- _PROBLEM_: Everything from the line containing "When the (10-11)" through the line containing "When Mg2CoRhSi (Pmc21)" should be repeated exactly, and nothing else from the data.

- _ENTRIES SHOWN_:

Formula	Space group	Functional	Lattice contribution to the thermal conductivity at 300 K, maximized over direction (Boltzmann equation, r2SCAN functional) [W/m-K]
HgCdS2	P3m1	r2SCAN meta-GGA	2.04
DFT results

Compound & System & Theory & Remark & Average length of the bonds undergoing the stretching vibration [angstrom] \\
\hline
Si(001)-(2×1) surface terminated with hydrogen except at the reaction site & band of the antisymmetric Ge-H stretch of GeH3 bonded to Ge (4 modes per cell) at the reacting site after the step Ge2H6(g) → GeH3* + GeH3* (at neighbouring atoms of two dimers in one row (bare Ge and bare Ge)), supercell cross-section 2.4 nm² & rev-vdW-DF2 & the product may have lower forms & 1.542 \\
==
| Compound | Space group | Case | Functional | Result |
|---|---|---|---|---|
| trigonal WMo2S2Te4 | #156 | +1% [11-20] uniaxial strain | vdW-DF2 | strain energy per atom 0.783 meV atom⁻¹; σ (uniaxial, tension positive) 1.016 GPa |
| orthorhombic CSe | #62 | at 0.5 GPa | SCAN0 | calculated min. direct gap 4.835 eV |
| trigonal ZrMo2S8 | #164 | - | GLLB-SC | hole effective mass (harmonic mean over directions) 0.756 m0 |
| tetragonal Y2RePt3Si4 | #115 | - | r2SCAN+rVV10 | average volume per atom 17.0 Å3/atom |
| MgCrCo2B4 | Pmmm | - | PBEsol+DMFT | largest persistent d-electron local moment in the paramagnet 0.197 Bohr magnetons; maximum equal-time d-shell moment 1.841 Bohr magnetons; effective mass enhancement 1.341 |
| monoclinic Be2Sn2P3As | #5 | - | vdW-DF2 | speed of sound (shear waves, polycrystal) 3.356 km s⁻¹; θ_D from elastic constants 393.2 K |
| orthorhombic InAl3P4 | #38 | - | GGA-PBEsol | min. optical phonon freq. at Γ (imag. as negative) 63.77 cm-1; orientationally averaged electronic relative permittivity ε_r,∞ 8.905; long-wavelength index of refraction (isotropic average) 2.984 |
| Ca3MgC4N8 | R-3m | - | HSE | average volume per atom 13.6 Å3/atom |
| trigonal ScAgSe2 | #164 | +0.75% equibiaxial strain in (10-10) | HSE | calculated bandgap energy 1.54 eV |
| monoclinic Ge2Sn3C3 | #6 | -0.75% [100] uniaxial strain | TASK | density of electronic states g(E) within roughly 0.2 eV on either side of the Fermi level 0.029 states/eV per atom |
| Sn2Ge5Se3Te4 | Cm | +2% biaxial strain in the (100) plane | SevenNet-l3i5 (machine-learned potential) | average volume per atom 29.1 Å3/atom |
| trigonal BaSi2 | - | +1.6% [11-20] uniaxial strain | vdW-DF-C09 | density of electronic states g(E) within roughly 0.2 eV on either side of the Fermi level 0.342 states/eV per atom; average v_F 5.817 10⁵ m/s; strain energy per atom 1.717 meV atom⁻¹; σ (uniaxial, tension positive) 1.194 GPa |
---
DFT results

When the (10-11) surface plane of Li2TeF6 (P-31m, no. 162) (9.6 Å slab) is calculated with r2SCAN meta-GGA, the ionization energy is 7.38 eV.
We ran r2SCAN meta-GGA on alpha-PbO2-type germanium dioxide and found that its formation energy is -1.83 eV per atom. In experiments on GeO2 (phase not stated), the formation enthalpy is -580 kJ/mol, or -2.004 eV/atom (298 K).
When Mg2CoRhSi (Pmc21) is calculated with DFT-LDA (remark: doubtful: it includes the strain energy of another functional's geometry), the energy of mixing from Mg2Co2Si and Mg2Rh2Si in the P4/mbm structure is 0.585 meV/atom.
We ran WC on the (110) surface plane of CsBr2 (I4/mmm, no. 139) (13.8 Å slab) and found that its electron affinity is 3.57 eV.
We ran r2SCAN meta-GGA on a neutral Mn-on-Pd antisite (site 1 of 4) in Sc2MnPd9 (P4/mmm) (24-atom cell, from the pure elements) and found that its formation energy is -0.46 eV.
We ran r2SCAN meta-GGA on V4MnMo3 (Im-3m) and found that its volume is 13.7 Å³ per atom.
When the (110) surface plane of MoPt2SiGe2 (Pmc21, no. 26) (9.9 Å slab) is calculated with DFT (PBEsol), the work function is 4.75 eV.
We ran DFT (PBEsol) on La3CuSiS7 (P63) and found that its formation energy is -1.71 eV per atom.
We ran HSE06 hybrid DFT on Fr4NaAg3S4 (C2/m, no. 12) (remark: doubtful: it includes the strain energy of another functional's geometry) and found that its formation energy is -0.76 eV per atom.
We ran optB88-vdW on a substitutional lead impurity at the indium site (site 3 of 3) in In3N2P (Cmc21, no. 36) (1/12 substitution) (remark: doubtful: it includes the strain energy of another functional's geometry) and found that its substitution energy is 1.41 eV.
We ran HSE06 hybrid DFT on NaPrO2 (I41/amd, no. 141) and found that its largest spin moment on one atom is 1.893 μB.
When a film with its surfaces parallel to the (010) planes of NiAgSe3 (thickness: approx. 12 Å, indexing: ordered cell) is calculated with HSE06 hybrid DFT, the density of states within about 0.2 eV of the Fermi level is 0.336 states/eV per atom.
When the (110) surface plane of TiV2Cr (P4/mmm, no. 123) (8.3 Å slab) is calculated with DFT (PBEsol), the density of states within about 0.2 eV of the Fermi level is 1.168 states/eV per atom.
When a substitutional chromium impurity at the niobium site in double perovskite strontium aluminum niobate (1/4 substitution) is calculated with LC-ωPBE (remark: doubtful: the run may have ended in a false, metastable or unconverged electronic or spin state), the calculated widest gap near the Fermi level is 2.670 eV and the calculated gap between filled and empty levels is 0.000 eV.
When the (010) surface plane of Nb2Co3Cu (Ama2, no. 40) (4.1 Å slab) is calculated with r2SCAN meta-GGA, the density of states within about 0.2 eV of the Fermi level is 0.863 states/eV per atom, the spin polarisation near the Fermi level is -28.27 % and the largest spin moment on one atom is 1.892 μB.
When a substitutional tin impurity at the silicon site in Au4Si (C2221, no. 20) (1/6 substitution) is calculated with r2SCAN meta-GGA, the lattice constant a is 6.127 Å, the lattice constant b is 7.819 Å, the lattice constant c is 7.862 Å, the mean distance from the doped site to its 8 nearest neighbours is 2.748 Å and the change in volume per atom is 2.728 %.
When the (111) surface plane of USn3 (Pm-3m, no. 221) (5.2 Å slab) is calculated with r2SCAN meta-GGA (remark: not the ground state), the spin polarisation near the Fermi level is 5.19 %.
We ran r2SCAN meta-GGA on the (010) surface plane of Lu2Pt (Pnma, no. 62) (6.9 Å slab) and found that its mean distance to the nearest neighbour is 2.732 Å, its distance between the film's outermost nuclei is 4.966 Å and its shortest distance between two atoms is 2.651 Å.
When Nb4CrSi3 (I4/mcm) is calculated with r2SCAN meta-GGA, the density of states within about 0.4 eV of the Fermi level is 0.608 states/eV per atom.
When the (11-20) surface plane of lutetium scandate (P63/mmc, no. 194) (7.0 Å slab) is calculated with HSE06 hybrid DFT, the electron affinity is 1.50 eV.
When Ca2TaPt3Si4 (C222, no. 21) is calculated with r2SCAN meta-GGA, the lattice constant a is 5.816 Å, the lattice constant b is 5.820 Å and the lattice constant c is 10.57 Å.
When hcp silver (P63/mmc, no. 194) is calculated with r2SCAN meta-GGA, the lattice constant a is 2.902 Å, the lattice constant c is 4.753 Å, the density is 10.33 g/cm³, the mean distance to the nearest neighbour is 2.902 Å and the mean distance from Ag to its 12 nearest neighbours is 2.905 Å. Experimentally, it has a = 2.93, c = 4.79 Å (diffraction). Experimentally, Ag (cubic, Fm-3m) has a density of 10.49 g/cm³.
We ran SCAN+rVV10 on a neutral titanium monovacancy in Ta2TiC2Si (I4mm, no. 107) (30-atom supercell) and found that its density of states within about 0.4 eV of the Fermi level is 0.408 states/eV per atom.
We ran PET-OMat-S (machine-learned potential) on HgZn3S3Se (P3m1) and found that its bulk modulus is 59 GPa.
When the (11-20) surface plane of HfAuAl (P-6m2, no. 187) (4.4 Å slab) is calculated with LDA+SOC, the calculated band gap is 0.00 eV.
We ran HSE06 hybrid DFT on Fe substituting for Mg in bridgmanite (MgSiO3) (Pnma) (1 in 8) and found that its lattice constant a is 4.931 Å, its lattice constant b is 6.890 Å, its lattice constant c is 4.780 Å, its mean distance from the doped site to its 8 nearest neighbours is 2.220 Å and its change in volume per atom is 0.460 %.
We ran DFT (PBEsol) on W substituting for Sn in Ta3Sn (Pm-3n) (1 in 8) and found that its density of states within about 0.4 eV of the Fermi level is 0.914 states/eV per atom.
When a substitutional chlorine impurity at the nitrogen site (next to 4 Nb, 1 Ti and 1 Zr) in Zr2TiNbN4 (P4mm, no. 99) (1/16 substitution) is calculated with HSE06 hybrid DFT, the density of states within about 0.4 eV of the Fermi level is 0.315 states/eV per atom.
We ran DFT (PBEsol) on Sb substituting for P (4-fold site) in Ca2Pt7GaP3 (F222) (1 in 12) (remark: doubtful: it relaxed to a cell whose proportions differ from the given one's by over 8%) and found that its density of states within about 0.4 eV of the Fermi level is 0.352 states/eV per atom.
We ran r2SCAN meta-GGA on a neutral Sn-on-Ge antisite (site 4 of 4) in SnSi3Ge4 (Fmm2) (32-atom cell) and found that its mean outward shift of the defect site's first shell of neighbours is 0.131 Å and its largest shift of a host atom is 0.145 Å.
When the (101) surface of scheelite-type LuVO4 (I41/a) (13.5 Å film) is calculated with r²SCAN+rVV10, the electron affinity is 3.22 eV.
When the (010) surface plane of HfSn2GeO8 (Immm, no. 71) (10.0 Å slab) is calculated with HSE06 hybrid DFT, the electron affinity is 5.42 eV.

- _SOLUTION BELOW_:
When the (10-11) surface plane of Li2TeF6 (P-31m, no. 162) (9.6 Å slab) is calculated with r2SCAN meta-GGA, the ionization energy is 7.38 eV.
We ran r2SCAN meta-GGA on alpha-PbO2-type germanium dioxide and found that its formation energy is -1.83 eV per atom. In experiments on GeO2 (phase not stated), the formation enthalpy is -580 kJ/mol, or -2.004 eV/atom (298 K).
When Mg2CoRhSi (Pmc21) is calculated with DFT-LDA (remark: doubtful: it includes the strain energy of another functional's geometry), the energy of mixing from Mg2Co2Si and Mg2Rh2Si in the P4/mbm structure is 0.585 meV/atom.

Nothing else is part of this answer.